Sunday, July 22, 2018

All Things Being Equal

This week on the Do Some Damage podcast I followed this line of thinking: The Equalizer 2 opens this weekend marking the fourth time Denzel Washington and Antoine Fuqua have worked together. Since their first collaboration, Training Day, won Washington his first Best Actor Oscar and was also the first unqualified success for Fuqua (whose feature film debut, The Replacement Killers, I really enjoyed, but find myself in an apparent minority) as well as a hell of a reputation maker for screenwriter David Ayer, and seeing as Fuqua and Ayer have gone on to have big if uneven careers, I used my seven minutes to talk about another film from both of them.

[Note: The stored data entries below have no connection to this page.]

sX-LDA predicts that KTlBa₂Br₆ (potassium thallium barium bromide) in R3 has a calculated minimum vertical band gap of 4.742 eV and a median of the energy distribution of optical transitions of 8.275 eV.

* ordered Mg0.4Cd0.2Zn0.4S [I-4m2, #119], S vacancy defect: r²SCAN, against HSE06's band edges depth of the defect's deepest level from the nearer band edge 1.23 eV
* CuCd2InS4 [I-4, #82]: HSE06 magnetic moment 0.00 μ_B/atom
* Sc2TeSe2 (011) surface [Immm, #71]: HSE06, as a correction to r²SCAN+rVV10 IP (HSE06, most stable facet) 5.63 eV, depth of the HSE06 conduction band minimum below the vacuum level 4.56 eV
* double perovskite Ba2MnWO6 [Fm-3m]: r²SCANh calculated band gap 2.77 eV
* BaPr2PdO5 [P4/mbm]: HSE06 (remark: 4f levels left out) calculated E_g^dir 4.21 eV, bandgap calculated with spin–orbit coupling (SOC) 4.07 eV
* ordered Mg0.2Cd0.8O [R-3m, #166]: r2SCAN average volume per atom 12.3 A^3/atom
* Y5Mo2O12 [C2/m, #12]: r2SCAN average volume per atom 13.2 A^3/atom [lab value: volume 13.10 Å³/atom (diffraction)]
* TiWNi6 (112) surface [P4/mmm, #123]: RPBE DFT (RPBE) adsorption energy for H* -0.52 eV
* CoTi7(CO3)16 [P-1, #2]: r2SCAN (remark: the magnetic order is undecided) magnetic moment 0.07 μ_B/atom
* tungsten difluoride dioxide [Pmc21, #26]: HSE06 calculated E_g^dir 4.80 eV
* BaGaSiH [P3m1]: r2SCAN magnetic moment 0.00 μ_B/atom
* aluminate sodalite Sr4Al6O12Se: r²SCAN+U, at the ground state's structure estimated depth of the Ce³⁺ 5d level below the conduction band edge 0.14 eV
* ordered GaSe0.5S0.5 [P-3m1, #164]: r²SCAN+rVV10 magnetic moment 0.00 μ_B/atom
* ZrNbSe4 (001) surface [P2/m, #10]: r²SCAN+rVV10 vacuum work function 5.24 eV
* NaFeAs2O7 [P21/c, #14]: r²SCAN+U surface energy weighted by Wulff facet area fractions 0.61 J m-2, relative area of the most exposed facet family in the Wulff construction 33 %, Wulff shape flatness 1.51, Wulff shape elongation 1.14, degree of sphericity of the equilibrium crystal habit 0.89, 5 nm particle formation energy -1.582 eV atom⁻¹
* Tl2ZrTe3 [P21/m, #11], start: r²SCAN: GW (G0W0@r²SCAN) calculated band gap 0.47 eV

{"compound": "ordered SrGa0.25Al0.75", "space_group": "Pmm2", "method": "r2SCAN", "modulus of elasticity in shear [GPa]": 17.5, "modulus of elasticity in tension [GPa]": 44.2, "Poisson's ratio ν": 0.26, "ρ_calc [g/cm3]": 3.14, "K [GPa]": 30.2, "universal anisotropy": 1.1}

crystal; symmetry; case; method; remark; result; measured
RbAu2PSe4; I222; -; DFT (LDA); doubtful: it relaxed to a cell whose proportions differ from the given one's by over 8%; atomic volume 26.1 Å^3/atom; -
Li2UBr6; P-31c; -; HISS; "not the ground state; doubtful"; calculated band gap E_g 4.12 eV; -
β1-potassium hexafluorouranate(IV); -; -; HISS; -; calculated band gap E_g 5.29 eV; -
Mg3La3Au2In; P31m; -; DFT (r2SCAN); -; "unit-cell parameter a 7.708 Å; c-axis length 4.575 Å"; -
ScNiGa2(010) surface; Cmcm; 18.9 Å thick; DFT (r2SCAN); -; electron work function 3.37 eV; -
TaAsO5; P4/n; -; DFT (r2SCAN); -; electron band mass 0.66 m₀; -
Ba3In4Ge2; C2/m; neutral interstitial In, 27 atoms per supercell, pure elements as reference; DFT (r2SCAN); doubtful: it includes the strain energy of another functional's geometry; E_f 1.57 eV; -
CaNi5; P6/mmm; neutral vacant Ca site, calculated in a cell of 36 atoms; PBEsol+DMFT; -; "largest lasting magnetic moment of any d shell in the paramagnetic regime 0.413 μ_B; largest instantaneous d-shell magnetic moment 1.024 μ_B"; -
V5Mo4Rh; P4/mmm; -; r2SCAN+SOC; -; atomic volume 14.2 Å^3/atom; -
scheelite-type barium molybdate; I4_1/a; Ni at the Mo position, 1 out of 4; WC; doubtful; calculated maximum gap around the Fermi energy 1.348 eV; undoped BaMoO4 (scheelite, I41/a): optical gap = 4.47 eV (powder, ball-milled 30 min at 850 rpm, crystallite size 27 nm, UV-Vis absorption)
Cs5AuO2Se; P4/mmm; neutral Au on the Se site, 36 atoms per supercell, pure elements as reference; r2SCAN+D4; doubtful: it includes the strain energy of another functional's geometry; E_f 3.40 eV; -
ZnInNO(100) surface; Pca2_1; 8.8 Å thick; DFT (PBEsol); -; specific surface energy 1.14 J m⁻²; -
lutetium oxyselenide (Lu2O2Se); P6_3/mmc; neutral vacant Se site, calculated in a cell of 30 atoms; hybrid DFT (HSE06); -; "calculated maximum gap around the Fermi energy 1.087 eV; calculated energy of the lowest unoccupied state relative to the highest occupied state 0.967 eV"; -
TaNbGe; Pnma; -; r2SCAN+SOC; -; ΔE_f -0.47 eV atom⁻¹; -
BaBi4O6Cl2; I4/mmm; S at the Cl position, 1 out of 4; r2SCAN+D3(BJ); -; density of states N(E) averaged over approximately E_F ± 0.4 eV 0.333 states/eV per atom; -
La2PtPdP2; P-6m2; As at the P position (next to 3 Pd), 1 out of 8; PET-OMat-S (machine-learned potential); -; ΔE_sub 0.24 eV; -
Within r2SCAN, Ca5MgFe4C14O40 (#2) is found to have an E(lowest collinear) − E(spin spiral) of 2.1 meV per magnetic atom, a twist rate of the spin spiral of 247 ° per nm, a real-space periodicity of the spiral magnetic order of 15 Å and an angle away from parallel or antiparallel alignment for the spiral's nearest rotating spins of 68 degrees. Ni2Y2S5 (#71) was studied in r2SCAN+rVV10, where its volumetric mass density equals 4.77 g/cm3, its energy relative to the most stable decomposition products equals 73 meV atom⁻¹, its cohesive energy equals 5.27 eV per atom and its total DOS at the Fermi energy equals 0.18 per eV per atom. O34Te16F30 (#1) was studied in HSE06, where its calculated energy gap equals 2.78 eV. CaCrAs (P4/nmm) was studied in r2SCAN, where its G equals 42 GPa and its Young's modulus of elasticity equals 102 GPa. Ir2RuMn3Si3 (#38) was studied in r2SCAN, where its G equals 90 GPa and its Young's modulus of elasticity equals 233 GPa. V2Sr2O5 (#62) was studied in r2SCAN+U, where its calculated minimum direct energy gap equals 0.38 eV. Fe15CaAs32 (#12) was studied in r2SCAN, where its G equals 70 GPa and its Young's modulus of elasticity equals 169 GPa. Within r2SCAN+U, V3Sc2O6 (#62) is found to have an atomic volume of 11.1 A^3/atom.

DFT results

rhombohedral InO3Sc in R32 | RPBE | shear modulus (Hill average) 62.53 GPa | Young's modulus (Hill average) 164.3 GPa | elastic constant C11 254.6 GPa | elastic constant C12 127.4 GPa | elastic constant C13 93.04 GPa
Calculated properties

GGA-PBEsol gives perovskite potassium zinc trifluoride (Pm-3m, cubic) (at a pressure of 6 GPa) a lowest optical phonon at the zone centre (negative if imaginary) of 141.0 cm⁻¹.

GGA-PBEsol predicts that orthorhombic ruthenium diboride has an energy of formation of -0.32 eV/atom.

PET-OMAD-S (machine-learned potential) gives SnZrSe4 (I-4) an elastic constant C44 of 8.91 GPa, a Poisson's ratio (Hill average) of 0.334, a longitudinal speed of sound in a polycrystal of 1.857 km/s, a transverse speed of sound in a polycrystal of 0.927 km/s and an elastic Debye temperature of 99.30 K.

PET-OMAD-S (machine-learned potential) predicts that InAl3P4 (R3m, rhombohedral) (remark: without LO-TO splitting) has a top optical phonon of 451 cm-1.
CuNbO3 (C2/m) by Boltzmann equation in the hybrid HSE06 -> share of the lattice thermal conductivity that is tunnelling between modes in HSE06 at 300 K 17.62 %, ratio of the best direction's lattice thermal conductivity to the worst's at 300 K by the Boltzmann equation in HSE06 2.52, lattice thermal conductivity in its worst direction at 300 K by the Boltzmann equation in HSE06 1.70 W/(m K), mean width of the phonons, as a share of their frequency, in HSE06 at 300 K 4.0 %, mean lattice thermal conductivity at 300 K by the Boltzmann equation in HSE06 2.68 W/(m K)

First I talked about my favorite Fuqua; 2009's Brooklyn's Finest. Follows what I like to think of a classic James Ellroy structure; three very different cops with different problems and motivations end up crossing paths with terrible results.

First we have Don Cheadle's quickly burning-out undercover whose handler (Will Patton) has promised him a major promotion and an end to undercover work if he betrays his best friend (a pretty engaged Wesley Snipes). Along the way he'll lose his soul.

Second - Ethan Hawke's hard-pressed officer who steals desperately needed money from a drug bust to help get his at-risk-pregnant wife (Lili Taylor) and kids out of their black mold infested shitbox row house into a place the air and water won't literally poison them. Along the way he'll lose his life and create some terrible collateral damage.

Third is Richard Gere's cowardly cop just trying to finish his time before retiring alive. He avoids confrontation at all cost and ignores some super shady shit before his latent conscience gets the better of him. Along the way he'll lose his skin.

It's a pretty great tragic drama without heroes and only shades of grey and it's free on Prime now.

Training Day wasn't Ayer's only 2001 credit - he also wrote the Point Break riff about an undercover cop infiltrating a ring gear-heads, The Fast & the Furious; which has spawned a franchise that's moved on from being concerned with stealing CD players to saving the fucking world one nitrous infusion at a time. And if you thought the he borrowed liberally from the surfer movie, you should hold up the script for Training Day next to James Ellroy's original screenplay, Dark Blue. Maaaaaybe a line or three of dialogue appear in both.

Dark Blue is a non-sports-themed Ron Shelton flick based on an Ellroy script re-written by Ayer starring Kurt Russell as a dirty cop about to face a reckoning. Set in L.A. in 1992, the country holding its collective breath awaiting the jury's verdict in the trial of the police officers caught on camera beating holy hell out of a pedestrian named Rodney King. We all know what's about to happen and it makes for a hell of a ticking clock device while Russell attempts both to solve some brutal murders and use the chaos to cover up some of his own dirt.

I'm not sure why this movie didn't get more love when it came out. My guess is that it was mostly a victim of poor timing - arriving so shortly on the heels of Joe Carnahan's similar and superior indie darling Narc - but if you've never seen it it's a solid adult crime flick with some great writing (a few groaner lines aside) and a terrific performance from Russell who is more than just a hair-do.

There are a few flimsy bits and Scott Speedman's rock star locks don't really lend him street cred, but the cast also includes Brendan Gleeson, Lolita Davidovich, Jonathan Banks and Ving Rhames so don't hesitate to give it a look - available to rent or purchase on Amazon.

All this talk of Ellroy influences got me pissed off all over again at the news that we wouldn't be getting to see Jordan Harper's James Ellroy's L.A. Confidential on TV or any streaming service after all after this fuckin article came along to rub tabasco in my wounds. Shit shit shit.